TO DO —
Using the thread excerpt on empty commits in rebases, give a short answer to each of these questions.
1. Which current option is named for pausing and asking users whether they want commits that either start or become empty?
2. What have am-based rebases traditionally done with commits that either started or became empty?
3. What does the reply beginning "Yes, I think rebase should preserve" say the current default probably is?

That sounds reasonable, (I'm not sure what one would do with the commit
message though as creating an empty commit wont be any use for blame or
someone looking at the commit that introduced the change upstream. One
could use add a note to the upstream commit but then there's the problem 
of sharing notes)

> It's a somewhat rare usecase involving projects that generally aren't
> careful with commit messages but which has some people working on it
> who are careful.  But even for these projects, the odds that a commit
> message will just get tossed anyway seem fairly high, so I will not
> strongly defend this choice; it just seemed like "--keep-empty" or
> "--empty=keep" should mean "keep empty", not "sometimes keep empty".
> So, if it'd be nice if we could come up with clear wording if we are
> going to implement other possibilities.
> 
> Anyway, am I correctly understanding that you would like to see the
> following matrix of options?
>   * Drop commits that either start or become empty [the current --empty=drop]

Yes please

>   * Pause and ask users whether they want commits that either start or
> become empty [the current --empty=ask]

I'd prefer an option to keep the commits that start empty and ask about
the ones that become empty (just like --keep-empty does now)

>   * Keep commits that start empty, but drop ones that become empty [a
> new option]

Yes please

> and possibly drop the current --empty=keep behavior?

Yes as I'm not sure it's that useful, if users want to keep the
information from the message of a commit that becomes empty I'm not sure
just creating an empty commit is going to be much use in practice.

>>> Note that traditionally, am-based rebases have always dropped commits
>>> that either started or became empty, while interactive-based rebases
>>> have defaulted to ask (and provided an option to keep commits that
>>> started empty).  This difference made sense since users of an am-based
>>> rebase just wanted to quickly batch apply a sequence of commits, while
>>> users editing a todo list will likely want the chance to interact and
>>> handle unusual cases on a case-by-case basis.
>>
>> I don't see why it makes sense to drop an empty commit that I've made
>> just because it is being rebased.
> 
> Are you arguing that keeping commits that started empty should
> actually be the default, i.e. that all three rebase backends have
> traditionally had the wrong default?

Yes, I think rebase should preserve the commits that are being rebased
as far as possible and the current default is probably a historical accident

>> I'm pretty sure the behavor of the
>> am-based rebase is a function of `git am` not being able to create empty
>> commits.
> 
> That may be, but it's not quite clear.  Junio kind of commented on
> this in https://lore.kernel.org/git/xmqqfu1fswdh.fsf@gitster-ct.c.googlers.com/.

SOURCE DATA —

Computed values

orthorhombic GaAl5Sb6 (No. 21); r2SCAN; bulk modulus 56 GPa
Rb2CaCl4 (I4/mmm); vdW-DF-cx; C13 10.85 GPa; C33 47.30 GPa; C44 6.97 GPa; ν (Hill average) 0.294; polycrystalline longitudinal elastic wave velocity vl 3.886 km/s; transverse wave speed cT in a polycrystalline solid 2.098 km/s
Simulation summary

At the DFT-r2SCAN level, Si at infinite dilution in Hf3AlN (Cmcm) (remark: it replaces Al; with a chemical potential of -1.05 eV for the replaced atom) shows a solution energy relative to the elemental solute of -1.85 eV.
According to DFT-r2SCAN, the (11-21) surface of SmZnTl (P63/mmc) (ending in half a plane of Sm over ZnTl) has a mean in-plane tensile surface stress of 1.3 N/m.
According to DFT-r2SCAN, the (110) face of SmBS3 (Pna21) (B termination above 2 S) (remark: 4f levels left out) has an energy of occupied surface states above the valence band maximum of 0.17 eV, an energy of the lowest unoccupied surface state below the CBM of 0.20 eV and a mean in-plane tensile surface stress of 0.4 N/m.
According to DFT-HSE06, the complex formed by Se on the As site and Be on the Ga site (Se_{As}–Be_{Ga}) in cubic GaAs (remark: shallow levels aren't counted) has an only thermodynamically stable charge state of 0 e.
At the r2SCAN+rVV10 level, a random alloy of Zr0.619W0.381S2 (P-3m1) shows a mean Zr–S NN distance of 2.56 Å and a mean W–S NN distance of 2.46 Å.
At the r2SCAN+rVV10 level, the (010) face of Ba5In4Te4S7 (Imm2) (Te termination above In) shows a displacement of surface tellurium atoms away from the middle of the slab of 0.03 Å.
At the r2SCAN+rVV10 level, MgSbS2Br (C2/m) shows a formation energy of -1.0 eV per atom.
At the DFT-r2SCAN level, V at infinite dilution in Cu2Sb-type MnAlGe (remark: it replaces Mn; with a chemical potential of -0.49 eV for the replaced atom) shows a solution energy relative to the elemental solute of -0.68 eV.
At the DFT-r2SCAN level, a self-trapped hole (STH) in α-LiAlSi2O6 shows an energy gain of the trapped state over the delocalized state of 1.02 eV, a trap level above the valence band edge of 2.66 eV, a strain energy of the distorted lattice of 1.64 eV and a hopping activation energy Ea of 0.05 eV.
According to r2SCAN+rVV10, AcMgGeBr (R-3m) has an energy per unit area required to peel a layer from the bulk of 12.5 meV/Å^2, an exfoliation energy of 28 meV per atom and a depth of the monolayer valence band maximum below the vacuum level of 4.70 eV.
At the DFT-HSE06 level, Mg on the Sb site (Mg_{Sb}) in Sb2S3 (C2/m) (Wyck. 4i, x/a = 0.25, y/b = 0, z/c = 0.68) (remark: further charges may be stable) shows a transition level ε(1-/1+) measured from the VBM of 0.12 eV and a transition level ε(1-/1+) measured down from the CBM of 1.64 eV.
According to DFT-r2SCAN, the (103) face of tetragonal BaNi2As2 (Ni termination above As) has a surface energy γ of 0.6 J m-2.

ANSWER TO THE PROBLEM —
1. --empty=ask
2. They have always dropped them.
3. A historical accident.